> [ABOUT THIS TASK] From the entries below, reproduce exactly the line containing "is 5.53 eV.", the line containing "22.9 Å³ per atom.", and every line in between, with nothing added.

> [SUPPLIED MATERIAL]
# # # # #

Computed values

When barium metaniobate (BaNb$_{2}$O$_{6}$) (space group P$\bar{1}$, no. 2) is calculated with r²SCAN, the modulus of rigidity (G) is 30 GPa and the modulus of elasticity in tension is 82 GPa.
We ran r²SCAN on RbYPt4 (space group R-3m) and found that its heat of formation is -0.72 eV per atom.
We ran r²SCAN on a ScNi$_{3}$(100) slab (space group P4$_{1}$2$_{1}$2, no. 92) and found that its surface energy σ is 2.08 J m⁻².
When an Ag$_{3}$Cu$_{4}$O$_{8}$(20$\bar{1}$) slab (space group P$\bar{1}$, no. 2) is calculated with r²SCAN, the work function is 5.53 eV.
We ran GW (G0W0@r2SCAN) on lithium metaaluminate (LiAlO$_{2}$) (space group Pmmn, no. 59) and found that its computed energy band gap is 9.72 eV.
We ran r2SCAN+rVV10 on Ac$_{2}$O$_{2}$S (space group P$\bar{3}$m1, no. 164) and found that its net spin moment is 0.00 μB per atom.
We ran the study of a defect (r2SCAN, against HSE06's band edges) on Mg on Ga's site in CdZn2Ga4Ge3N10 (space group P21) and found that its E$_{form}$ (mid-gap Fermi level, growth conditions favoring the defect) is 1.40 eV.
We ran r²SCAN on CuSc2Ti8N8 (space group C2) and found that its heat of formation is -1.61 eV per atom.
When Ta$_{4}$InGaSnC$_{2}$ (space group P3m1, no. 156) is calculated with r²SCAN, the heat of formation is -0.43 eV per atom.
We ran HSE on SrLaAsS (space group R3m, no. 160) and found that its computed minimum direct band gap is 1.59 eV.
We ran r²SCAN on LiLu$_{2}$CuSe$_{4}$ (space group P2$_{1}$/c, no. 14) and found that its volume per atom is 22.9 Å³ per atom.
When hexagonal dysprosium(III) oxide is calculated with r²SCAN, the modulus of rigidity (G) is 54.5 GPa and the modulus of elasticity in tension is 147 GPa. In experiments on Dy2O3 (Ia-3), the Young's modulus is 170.5 GPa (ceramic, pore-free). In experiments on Dy2O3 (Mn2O3 type, Ia-3), the shear modulus is 64.4 GPa (polycrystal, 298 K, resonance).
When TiAl$_{12}$ (space group P6$_{3}$/m, no. 176) is calculated with r²SCAN, the K$_{0}$ is 94 GPa.
When Mg2PCl (space group I-42d) is calculated with r²SCAN, the volume per atom is 24.9 Å³ per atom.
When SrHf2O5 (space group Amm2) is calculated with r²SCAN, the crystal density is 7.94 g/cm^3 and the cohesive energy per atom is 7.20 eV per atom.
When the (010) surface plane of copper(II) tantalate (CuTa$_{2}$O$_{6}$) (space group Immm, no. 71) is calculated with r2SCAN+U, the surface energy σ is 0.76 J m⁻².
We ran r2SCAN+rVV10 on LaGe$_{30}$MoTe$_{32}$ (space group R3m, no. 160) and found that its crystal density is 6.16 g/cm^3, its energy above the convex hull of competing phases is 89 meV/atom, its cohesive energy per atom is 3.38 eV per atom and its Fermi-level density of states is 0.17 per eV per atom.
When AlGeTe (space group P3m1, no. 156) is calculated with r2SCAN+rVV10, the computed energy band gap is 0.29 eV.
When NaAlTeS (space group C2/c) is calculated with HSE, the computed energy band gap is 2.97 eV.
When the (211) surface of VW (space group Fd-3m) is calculated with GGA-PBEsol, the work function is 4.17 eV.
When tin(II) sulfide (SnS) (space group P2$_{1}$3, no. 198) (spin-restricted) is calculated with r2SCAN+rVV10, the computed energy band gap is 1.84 eV. When SnS (orthorhombic (GeS-type, Pnma)) is measured, the band gap is 1.16 eV (single crystal, 20 K, x-polarised optical absorption).
When LiSr4B3N6 (space group Im-3m) is calculated with r2SCAN+rVV10, the modulus of rigidity (G) is 44 GPa and the modulus of elasticity in tension is 112 GPa.
We ran r²SCAN on LaCuAl$_{3}$ (space group C2/m, no. 12) and found that its modulus of rigidity (G) is 50 GPa and its modulus of elasticity in tension is 125 GPa.
When Hf$_{3}$NiPt$_{2}$ (space group Cmcm, no. 63) is calculated with r²SCAN, the net spin moment is 0.00 μB per atom.
When the (100) surface of HfMo2N4 (space group Pnnm) is calculated with r²SCAN, the work function is 4.70 eV.
We ran r²SCAN on Y$_{9}$Zr$_{10}$N$_{20}$ (space group R$\bar{3}$m, no. 166) and found that its volume per atom is 13.2 Å³ per atom.
When a Mn$_{8}$Co$_{13}$Sb$_{8}$(0001) slab (space group R3m, no. 160) is calculated with r²SCAN, the surface energy σ is 1.39 J m⁻².
When rock-salt barium monoxide (space group Fm$\bar{3}$m, no. 225) is calculated with HSE, the heat of formation is -2.56 eV per atom. Experimentally, it has a formation enthalpy of -548 kJ/mol (quoted experimental value).
We ran r²SCAN on the (101) surface of Be3P2 (space group P-4m2) and found that its surface energy σ is 0.81 J m⁻².
When Cd$_{4}$Ta$_{3}$SbO$_{14}$ (space group R$\bar{3}$m, no. 166) is calculated with r²SCAN, the crystal density is 7.97 g/cm^3, the energy above the convex hull of competing phases is -4 meV/atom and the cohesive energy per atom is 5.47 eV per atom.
We ran r²SCAN on a MgMo$_{5}$Zn$_{4}$Al$_{10}$(121) slab (space group I4/m, no. 87) and found that its surface energy σ is 2.10 J m⁻².
When the (102) surface of SrCa2SiO5 (space group P21/c) is calculated with r²SCAN, the r2SCAN-calculated energy of nondissociative adsorption of CH$_{4}$ is -0.24 eV.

# # # # #

> [RESULT]
When an Ag$_{3}$Cu$_{4}$O$_{8}$(20$\bar{1}$) slab (space group P$\bar{1}$, no. 2) is calculated with r²SCAN, the work function is 5.53 eV.
We ran GW (G0W0@r2SCAN) on lithium metaaluminate (LiAlO$_{2}$) (space group Pmmn, no. 59) and found that its computed energy band gap is 9.72 eV.
We ran r2SCAN+rVV10 on Ac$_{2}$O$_{2}$S (space group P$\bar{3}$m1, no. 164) and found that its net spin moment is 0.00 μB per atom.
We ran the study of a defect (r2SCAN, against HSE06's band edges) on Mg on Ga's site in CdZn2Ga4Ge3N10 (space group P21) and found that its E$_{form}$ (mid-gap Fermi level, growth conditions favoring the defect) is 1.40 eV.
We ran r²SCAN on CuSc2Ti8N8 (space group C2) and found that its heat of formation is -1.61 eV per atom.
When Ta$_{4}$InGaSnC$_{2}$ (space group P3m1, no. 156) is calculated with r²SCAN, the heat of formation is -0.43 eV per atom.
We ran HSE on SrLaAsS (space group R3m, no. 160) and found that its computed minimum direct band gap is 1.59 eV.
We ran r²SCAN on LiLu$_{2}$CuSe$_{4}$ (space group P2$_{1}$/c, no. 14) and found that its volume per atom is 22.9 Å³ per atom.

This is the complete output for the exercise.